Message passing parallel search on SMP system

Daniel Shawul · Post by **Daniel Shawul** » Thu Mar 07, 2013 6:10 am

\begin-essay

While pondering on my cluster search for Nebiyu, I thought about optimizing it for SMP systems first just to have some base to compare to.
I got a somewhat surprizing result, that it can be as good as a shared memory search that uses threads or processes. Note that both tests
are done on an SMP systems so there is no latency from interconnect. The goal here is just to investigate how message passing
parallel search compares to shared memory parallel search. I sensed some doubts about this here some time back. Note that MPI may
use shared memory to pass messages around making this distinction difficult to understand. Anyhow after modifying a couple of things mentioned below,
I was able to get the same NPS scaling for both methods, tested on 2 cores:). The MPI cluster code was never able to double nps for 2 processors using
a YBW algotihm, not some search from root stuff that scales perfectly nps wise. The changes I made will probably not improve
the cluster search because the bottelneck there is the network latency, and also because I never used message passing on SMP nodes.
So this is more of a what if scenario. Here are the changes:

a) Polling is a bad idea for message passing parallel search on SMP systems, which i think is the main reason for the improvement I got.
With shared memory parallel search this works well because worker threads can quickly check for themselves whether a flag is set (e.g QUIT),
and can also merge move results at split points etc... The latter is not possible in message passing parallel search because the master thread
has to probe for message, and do the update on behalf of the worker. This delay affects performance badly even if polling is done at very fast
rate say after 200-1000 nodes.

Ok so what is the solution for this? Using additional threads dedicated for message processing similar to what is used by some engines.
The problem with this is that on an 8-core system, you need to start 8 processes + 8 threads. This is a bit too much.
What makes this really bad is that MPI calls always spin consuming 100% cpu. Blocking calls such as MPI_Send and MPI_Recv do that, thus
the 8 threads end up consuming 50% cpu. This is rather annoying for a chess programmer who is used to a blocking stdin not consuming any cpu time.
This is default behaviour for MPI,but i gathered its runtime behaviour can be modified through --mca parameter but unfortunately not all vendors
have it. This is still unsolved issue but i guess sleeping those threads by a millisecond won't hurt that much.
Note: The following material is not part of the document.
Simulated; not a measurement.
{"property": "the energy of A steps against B steps, from triangular islands", "crystal": "hcp Ru", "terrace": "(0001)", "island_atoms": 15, "series": ["Triangular islands of Ru on Ru(0001), by the island's size", "Triangular islands of 15 atoms on their own metals' close-packed faces, by the metal"], "method": "Plane-wave PAW DFT in VASP 6.6.1, in r²SCAN+rVV10, PBEsol and RPBE, with the dataset Ru (made for PBE), a cutoff of 400 eV and 0.3 eV of first-order Methfessel–Paxton smearing, from which the energies are extrapolated to none. In rVV10, b is 11.95. PBEsol relaxed the atoms, keeping their symmetry, until no force passed 0.010 eV/Å, with rough real-space projectors and 4 k-points in the whole zone. Each method's energy is a single point on that structure, stretched to the method's own bulk lattice, on 9 k-points in PBEsol and as dense a mesh in the others. The runs have no spin. There is no spin–orbit, zero-point or thermal term. No reconstruction was tried, though some real faces and edges have one. Each island lies on a 6×6 slab of 4 layers, whose lower half is held (159 atoms in all). The single points have a dipole correction.", "definitions": "Two equilateral islands of 15 Ru atoms, one layer high and on the crystal's own sites, point opposite ways. One has only A steps, with square microfacets, and the other only B steps, with triangular ones. A positive difference favours B steps. It includes the corners' difference and the islands' interaction with their periodic images, so it only approaches that of long steps. The outline is taken as that of a triangle with the island's area, 16.4 atomic lengths, where an atomic length is the distance between the terrace's nearest neighbours.", "known_errors": "It hasn't been checked against measurements. The slab's thickness and the cell's width weren't varied, so their errors are unknown.", "A_island's_energy_minus_the_B_island's_meV": {"r²SCAN+rVV10": 1853, "PBEsol": 1654, "RPBE": 1588}, "that_for_each_atomic_length_of_outline_meV": {"r²SCAN+rVV10": 112.8, "PBEsol": 100.6, "RPBE": 96.6}, "agreement": "The methods agree on its sign, and their range is 16% of their mean.", "change_in_PBEsol's_difference_on_the_relaxation's_coarser_k_mesh_and_projectors": "+46 meV (3%)", "in_PBEsol": {"atomic_length_ang": 2.687, "A island": {"fall_by_relaxation_eV": 1.68, "mean_bond_within_the_island_ang": 2.628, "mean_height_above_the_clean_terrace_ang": 2.02, "work_function_eV": 4.61, "island's_atoms_ang": ["Ru 2.67 1.54 13.70", "Ru 1.26 -0.71 13.83", "Ru -0.11 -3.04 13.88", "Ru -1.44 -5.39 13.83", "Ru -2.69 -7.74 13.70", "Ru 0.02 1.45 13.83", "Ru -1.35 -0.78 13.87", "Ru -2.69 -3.10 13.87", "Ru -3.93 -5.39 13.83", "Ru -2.69 1.43 13.88", "Ru -4.03 -0.78 13.87", "Ru -5.27 -3.04 13.88", "Ru -5.39 1.45 13.83", "Ru -6.63 -0.71 13.83", "Ru -8.05 1.54 13.70"]}, "B island": {"fall_by_relaxation_eV": 2.24, "mean_bond_within_the_island_ang": 2.608, "mean_height_above_the_clean_terrace_ang": 2.03, "work_function_eV": 4.61, "island's_atoms_ang": ["Ru 2.80 1.62 13.76", "Ru 4.13 3.82 13.85", "Ru 5.45 6.16 13.86", "Ru 6.81 8.47 13.85", "Ru 8.06 10.72 13.76", "Ru 5.38 1.67 13.85", "Ru 6.72 3.88 13.87", "Ru 8.06 6.20 13.87", "Ru 9.31 8.47 13.85", "Ru 8.06 1.65 13.86", "Ru 9.40 3.88 13.87", "Ru 10.67 6.16 13.86", "Ru 10.74 1.67 13.85", "Ru 11.99 3.82 13.85", "Ru 13.32 1.62 13.76"]}}, "bulk_lattices_ang": {"r²SCAN+rVV10": {"a": 2.701, "c": 4.253}, "PBEsol": {"a": 2.687, "c": 4.235}, "RPBE": {"a": 2.728, "c": 4.299}}, "run_times": ["r²SCAN+rVV10 fit of a bulk lattice, in VASP (2 atoms): 517 s on 16 vCPUs (AMD EPYC).", "PBEsol fit of a bulk lattice, in VASP (2 atoms): 189 s on 16 vCPUs (AMD EPYC).", "RPBE fit of a bulk lattice, in VASP (2 atoms): 158 s on 16 vCPUs (AMD EPYC).", "PBEsol relaxation of a slab, in VASP (4 atoms): 22 s on 16 vCPUs (AMD EPYC).", "PBEsol relaxation of a slab, in VASP, 2 runs (159 atoms): 3,549 to 3,636 s each on 32 vCPUs (AMD EPYC).", "r²SCAN+rVV10 single point of a slab, in VASP, 2 runs (159 atoms): 6,898 to 7,044 s each on 32 vCPUs (AMD EPYC).", "PBEsol single point of a slab, in VASP, 2 runs (159 atoms): 3,146 to 6,103 s each on 32 vCPUs (AMD EPYC).", "RPBE single point of a slab, in VASP, 2 runs (159 atoms): 5,341 to 7,679 s each on 32 vCPUs (AMD EPYC)."]}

b) The size of the message exchanged for SPLIT/MERGE operation. This is exactly the way i have it for cluster search and not optimized
for SMP system. Instead of copying the board position, stack of moves and other data, I opted for sending the moves necessary to reach the
split position from the root. The helper will just do/undo moves to get to the split position indirectly. On average <=5 do/undos are enough specially if the parallel
search goes in a PV-split manner. I think this may be a good alternative to data copying for SMP search as well. The cost of a couple of do/undos
may be small compared to copying huge bytes of data specially for those who use piece lists? Apparently it works judging from the result i have here.
Even if the cost is significant, increasing the smp split depth by 1 should reduce its effect.

c) A master can not become a slave to its helper in a message passing parallel search. Maybe i should say it was very messy for me, and i did not
figure out how to do it cleanly yet. This will probably affect performance but apprently not by much.

I probably missed some stuff but those are the major ones. Comments are welcome.

\end-essay